ClimateWorks Australia and the Australian National University (ANU) were recently appointed to lead Australia’s participation in the global 2050 Deep Decarbonisation Pathways Project and figure out how Australia can prosper in a low carbon world.

They find that Australia can achieve ‘Net Zero’ emissions by 2050 and live within its recommended carbon budget, using technologies that exist today by relying on four pillars: ambitious energy efficiency; low carbon electricity; electrification/fuel switching; and reducing non-energy emissions in industry and agriculture. Climate works believes that our emissions could be reduced from current levels down to about 160MtCO2-e/yr. – meaning we need to build a new abatement industry capable of creating 160,000,000 ACCUs every year.

The landmark report makes no mention of the role that waste could play on each of these 4 pillars, but we do have a role in assisting other sectors of the economy reach their ‘Net Zero’ position.

The waste and resource recovery industry can provide additional, above and beyond abatement. We can provide zero-carbon electricity, zero-carbon heat, renewable fuel, energy from waste, vehicle emissions fleet management, carbon capture and sequestration to soil, help trigger behaviour change – using proven and reliable technology.

According to analysis undertaken recently by MRA, our sector could provide 35-41 MtCO-e of abatement each year at a low cost of about $10/ACCU thanks to the support form waste levies and grants. This abatement potential will grow rapidly as waste generation grows by about 7% each year.
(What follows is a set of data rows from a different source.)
Relaxed structures: K2TiF6

One point defect at a time was put into K2TiF6: K vacancy; F interstitial; Ti interstitial. The perfect cell has 27 atoms. Its lattice was held, and the atoms relaxed.

K2TiF6 (P-3), relaxed in PBE (GPAW):
{"group": "P-3", "cell": {"a": 5.815, "c": 4.771}, "sites": [["F", "6g", 0.1558, 0.844, 0.778], ["K", "2d", "1/3", "2/3", 0.3046], ["Ti", "1a", 0, 0, 0]]}

A neutral K vacancy in K2TiF6 (P-3), 27-atom cell, spin-polarized, relaxed in PBE (GPAW):
{"group": "R3", "cell": {"a": 10.073, "c": 14.313}, "sites": [["F", "9b", 0.0007, 0.5123, 0.9277], ["F", "9b", 0.0109, 0.8305, 0.0729], ["F", "9b", 0.0122, 0.8246, 0.7432], ["F", "9b", 0.1524, 0.6687, 0.0715], ["F", "9b", 0.1555, 0.8194, 0.9229], ["F", "9b", 0.1673, 0.8181, 0.5916], ["K", "3a", 0, 0, 0.2302], ["K", "3a", 0, 0, 0.8937], ["K", "9b", 0.0008, 0.3111, 0.4429], ["Ti", "9b", 0.0016, 0.6606, 0.3312]]}

A neutral F interstitial in K2TiF6 (P-3), 27-atom cell, spin-polarized, relaxed in PBE (GPAW):
28
Lattice="-5.8154 0 -4.7711 2.9077 5.0363 -4.7711 2.9077 -5.0363 -4.7711" pbc="T T T"
F 0.445 -1.244 -11.031
F -1.419 0.734 -10.57
F 1.34 0.938 -10.498
F -1.016 -1.734 -9.553
Ti -0.029 0.005 -9.539
F -1.453 4.296 -8.629
F 1.31 -0.84 -8.519
F 4.46 -0.796 -8.528
F 0.066 1.632 -8.536
F -2.917 -3.52 -8.428
F -1.347 -0.266 -8.052
K 2.924 1.684 -8.131
K -2.969 1.802 -8.085
K 0.003 -3.532 -7.935
K 2.718 -1.65 -6.371
K -2.929 -1.644 -6.204
K 0.123 3.269 -6.183
F -4.537 0.823 -5.932
F 1.3 0.778 -5.867
F 1.515 -4.21 -5.812
F -0.06 -1.546 -5.804
F 2.897 3.47 -5.848
F -1.424 0.851 -5.642
Ti -0.004 0.006 -4.723
F 1.402 -0.795 -3.743
F 0.079 1.577 -3.667
F -1.3 -0.793 -3.605
Ti 0.008 0.027 -0.035

A neutral Ti interstitial in K2TiF6 (P-3), 27-atom cell, spin-polarized, relaxed in PBE (GPAW):
{"group": "R-3", "cell": {"a": 10.073, "c": 14.313}, "sites": [["F", "18f", 0.0027, 0.8358, 0.2644], ["F", "18f", 0.0031, 0.1587, 0.0755], ["F", "18f", 0.005, 0.836, 0.5811], ["K", "18f", 0.0035, 0.3514, 0.5709], ["Ti", "3a", 0, 0, 0], ["Ti", "3b", 0, 0, 0.5], ["Ti", "6c", 0, 0, 0.328]]}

The industry’s 40MtCO2-e/yr abatement potential represents more than 7.5% of Australia’s current total emissions – and could amount to as much as a third of the ongoing 160MtCO2-e/yr. abatement we will need to produce post 2050. We are the key to achieving ‘Net Zero’ once all other industries have reduced their emissions as far as feasible.

Next steps

As an industry, we need to come together to clarify our role, our vision and claim back our once leading position in the production of ACCUs. The next steps our sector needs to take next are:

  1. Agree on a vision for the sector towards ‘Net Zero’ – and its role in assisting other sectors to reach that goal.
  2. Promote it to regulators, and other sectors of the industry.
  3. Get the industry’s abatement potential formally recognised by increasing the number of registered ERF projects. The source separated method is under-subscribed and good low-flow low-landfill-gas-quality flares are now available. If you are planning to carry out any of the projects listed here within the next 5 years, you should register your project with the CER now – before you start – to avoid the risk of breaching the newness requirement.
  4. For those ready to commit to deliver a fixed volume of abatement at a fixed price, the next and probably last opportunity to secure an ERF Carbon abatement Contract is expected this November;There is a role for current participants, local and state government in assisting with the uptake (e.g. publish case studies and business cases).
  5. Actively participate in the design of the next scheme or policy.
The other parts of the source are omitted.